It’s said that Republicans run for office for two reasons: to cut taxes and to increase military spending. The One Big (add your own adjective) Bill signed into law last week certainly does both of those, and a lot more. There are $4.5 trillion in tax cuts over the next ten years and $150 billion in new defense spending on top of the $852 billion for defense in the 2025 annual budget. This bill is what can happen when one party controls the House, the Senate, and the White House even by tiny margins.

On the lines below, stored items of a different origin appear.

First-principles data

[PBE] Ga3O3(PO4) in R3m: volume = 11.5 Å³/atom; vs measured: volume 10.98 Å³/atom (293 K, diffraction)
[r2SCAN+U] Fe₂Mo₂O₉ in I4/m, #87: density = 2.62 g/cm³
[an optimally tuned hybrid (PBE-based)] LuHfSbO₆ in P2, #3: tuned share of exact exchange at short range = 28.3 %, spread of the Wannier function that it's tuned on = 0.97 Å²
[r2SCAN0] KBe4F9 in P-6c2: net magnetic moment = 0.00 μB/atom
[r2SCAN] FeAs (iron arsenide) in P6₃/mmc, #194: density = 7.21 g/cm³, energy above competing phases = 50 meV/atom, cohesive energy = 3.82 eV/atom, states at Fermi level = 0.73 per eV per atom; vs measured: FeAs (Pnma): density 7.85 g/cm³ (300 K)
[r2SCAN] SrNiIr in Imma, #74: density = 10.50 g/cm³, cohesive energy = 4.71 eV/atom, states at Fermi level = 0.58 per eV per atom
[PBE] BaMg₂Cu₂ in I4/mmm, #139: shear modulus = 15 GPa, Young's modulus = 40 GPa
[r2SCAN] Hg₂SnF₆ in R3̄, #148: net magnetic moment = 0.00 μB/atom
[r2SCAN+rVV10] ordered Cs₀.₅Na₂.₅As in Immm, #71 (remark: the crystal is unstable): energy given off on taking up O2 = 7.44 eV per molecule
[r2SCAN] Ca₅NiCd₄ in P1̄, #2: density = 4.22 g/cm³, energy above competing phases = 68 meV/atom, cohesive energy = 2.19 eV/atom, states at Fermi level = 0.75 per eV per atom
[r2SCAN+U] Li₃MnFe₂F₁₂ in P2₁/c, #14 (remark: the magnetic order is undecided): net magnetic moment = 0.22 μB/atom
[the learned potential PET-MAD, at its own relaxed structure and not DFT's] K₂MgCuH₆ in Fm3̄m, #225: volume in a learned potential, at its own relaxed structure = 11.45 Å³ per atom, formation energy in a learned potential, at its own relaxed structures = -0.148 eV per atom, energy above rivals in a learned potential, at its own relaxed structures = 114 meV per atom
[DD-r2SCANH with spin-orbit coupling] ThZrO₄ in P2/c, #13: excess of the least direct gap over the band gap by DD-r2SCANH = 0.09 eV
[PBE] EuIrGa₂ in Cmcm, #63: density = 9.91 g/cm³, cohesive energy = 4.25 eV/atom, states at Fermi level = 0.87 per eV per atom
[r2SCAN+rVV10] MnFeNi₂Sb₂ in P4̄m2, #115: density = 7.80 g/cm³, energy above competing phases = 56 meV/atom, cohesive energy = 4.19 eV/atom, states at Fermi level = 0.45 per eV per atom
[PBE] CuHgSI in Pna2₁, #33: volume = 27.4 Å³/atom; vs measured: volume 26.11 Å³/atom (diffraction)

Computed values

Calculations on Ce2CuO4 (I4/mmm) with PBEsol yield a D(E) averaged from about 0.2 eV below to about 0.2 eV above E_F of 1.330 states/eV per atom, an electron spin polarization in an energy window around E_F of 80.88 % and a maximum local spin moment of 0.623 Bohr magnetons.

Calculations on GdCoC2 (Cc) with PBEsol yield a D(E) averaged from about 0.2 eV below to about 0.2 eV above E_F of 0.305 states/eV per atom, an electron spin polarization in an energy window around E_F of 8.95 % and a maximum local spin moment of 6.766 Bohr magnetons.

With r2SCAN+D3(BJ), we obtain for AgSb2Se4 (R-3m) (on the lattice of AgSb2Te4) a D(E) averaged from about 0.2 eV below to about 0.2 eV above E_F of 0.449 states/eV per atom.

With HSE06, we obtain for YIn4 (P21/m) a D(E) averaged from about 0.2 eV below to about 0.2 eV above E_F of 0.360 states/eV per atom.

Calculations on Pb3Ge2Sn (I-4m2) with LDA yield a D(E) averaged from about 0.2 eV below to about 0.2 eV above E_F of 0.264 states/eV per atom.

With PBEsol, we obtain for FeTi2Ge2 (P4/mbm) a D(E) averaged from about 0.2 eV below to about 0.2 eV above E_F of 0.619 states/eV per atom, an electron spin polarization in an energy window around E_F of -0.28 %, a maximum local spin moment of 1.244 Bohr magnetons, a magnetocrystalline anisotropy energy (positive for an easy axis) of -0.004 meV/atom, a MAE per unit volume (positive for easy-axis anisotropy) of -0.048 MJ/m³ and an orbital moment of the most magnetic element of 0.028 Bohr magnetons.

With rVV10, we obtain for RuGe (C2/m) a D(E) averaged from about 0.2 eV below to about 0.2 eV above E_F of 0.762 states/eV per atom.

Calculations on PtFe5 (C2/m) (in the ferromagnetic phase) with EV93 yield a D(E) averaged from about 0.2 eV below to about 0.2 eV above E_F of 0.601 states/eV per atom, an electron spin polarization in an energy window around E_F of -52.59 % and a maximum local spin moment of 2.745 Bohr magnetons.

With SCAN, we obtain for MoCr4Al (F-43m) (-0.75% uniaxial deformation along [110]) a D(E) averaged from about 0.2 eV below to about 0.2 eV above E_F of 0.539 states/eV per atom.

With LDA, we obtain for Mn2B (I4/mcm) (-1.5% biaxial strain in the (001) plane) a D(E) averaged from about 0.2 eV below to about 0.2 eV above E_F of 0.837 states/eV per atom.

Calculations on W4GeC2As (P-6m2) with HSE06 yield a D(E) averaged from about 0.2 eV below to about 0.2 eV above E_F of 0.397 states/eV per atom.

With BEEF-vdW, we obtain for LiAu5 (P2/m) (using the CuAu5 cell parameters) a D(E) averaged from about 0.2 eV below to about 0.2 eV above E_F of 0.265 states/eV per atom.

With vdW-DF3-opt2, we obtain for Au7Cu (I4/mmm) (remark: doubtful) a D(E) averaged from about 0.2 eV below to about 0.2 eV above E_F of 0.261 states/eV per atom.

Calculations on MnP-type MoAs (Pnma) (-1% biaxial strain in the (001) plane) with PBEsol yield a D(E) averaged from about 0.2 eV below to about 0.2 eV above E_F of 0.577 states/eV per atom, a ΔE vs. the undeformed cell of 2.714 meV/atom and an average in-plane stress (σ_xx + σ_yy)/2 (tensile > 0) of -2.765 GPa.

With WC, we obtain for HfTaNbN3 (P3m1) a D(E) averaged from about 0.2 eV below to about 0.2 eV above E_F of 0.392 states/eV per atom.

With PBEsol, we obtain for La2CoNiCu2Si4 (P4mm) (+1.5% (110) biaxial strain) (remark: doubtful) a D(E) averaged from about 0.2 eV below to about 0.2 eV above E_F of 0.549 states/eV per atom.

The bill, officially known as a reconciliation bill, is limited to provisions that affect taxes and spending. Therefore, we here at SCA didn’t have to worry too much about policy provisions. There can’t be anything like “Every school will open the day with a prayer” in a reconciliation bill. However, people do try to sneak things into a 940 page bill. We did fight the one clear problem, the school voucher program known as ECCA, until the final vote. Thanks again to everyone who contacted their representatives or met with someone in their district office on this.
First ECCA was in the bill, then it was removed, and then it was reinserted a day later by Republicans but in a watered down version. It is no longer a blatant tax shelter and states will have some say about where it will be available as a voucher program. After a year we will have data on how ECCA is working out. And after the 2026 elections, hopefully one side of Congress or the other, or both, will be willing to reexamine the need for this harmful tax credit that helps fund private and religious schools.
Before the final vote in the House Hakeem Jeffries, the Minority Leader, gave an eight-hour-plus speech against the bill. I doubt it changed any votes but he gets unlimited time to do that, so he highlighted just about every reason he thought the reconciliation bill was bad policy. He even cited some Bible verses, like the ones where Jesus says we should help the poor, not screw them. (I’m paraphrasing there…the bill cuts an estimated $186 billion from food assistance programs over 10 years.)
Jeffries needed a lot of material to fill eight hours and it’s always good to zing Christian nationalist House Speaker Mike Johnson with some Bible verses. Johnson didn’t let them go unremarked on either. He said they were “taken out of context” in his We-passed-the-bill! speech right after the final vote.
Then Johnson quoted the Declaration of Independence. “We hold these truths to be self- evident, that all men are created equal. What is a self-evident truth? It is something that is obvious…It does not say born equal, it says created equal. It is our Creator, yes, that gives us our rights. See, the powerful thing about that is we are the first nation in the history of the world that acknowledged that our rights do not derive from government. They come from God Himself.”
He kept going in his victory speech: ”It says `In God We Trust’ right above the Speaker’s rostrum…(a previous) Congress voted to put that there as a rebuke to the Soviets’ worldview at the height of the Cold War. Why? It is because Communism, Socialism find their roots in Marxism, and Marxism begins with the belief that there is no God. Marxism is wrong.” So that’s what showed up in the comments section, otherwise known as the Congressional Record.
I just saw an analysis of political activity in the last two elections, broken down by religion. The big conclusion was that political activity such as attending a political meeting, working for a candidate, putting up a yard sign, or donating to a candidate was down across the board in 2024.
I’m always interested in the atheists and they were again at the top or second in all these kind of categories. If atheists aren’t at the top then it’s the Jews, in case you’re interested. The non-atheist Nones (“no religion in particular”) come in low on these ratings. The evangelicals, who get a lot of credit for electing Republicans, come in around the middle. My takeaway is that atheists continue to be very politically active and the candidates who hear that and reach out will have an advantage over those who don’t in 2024.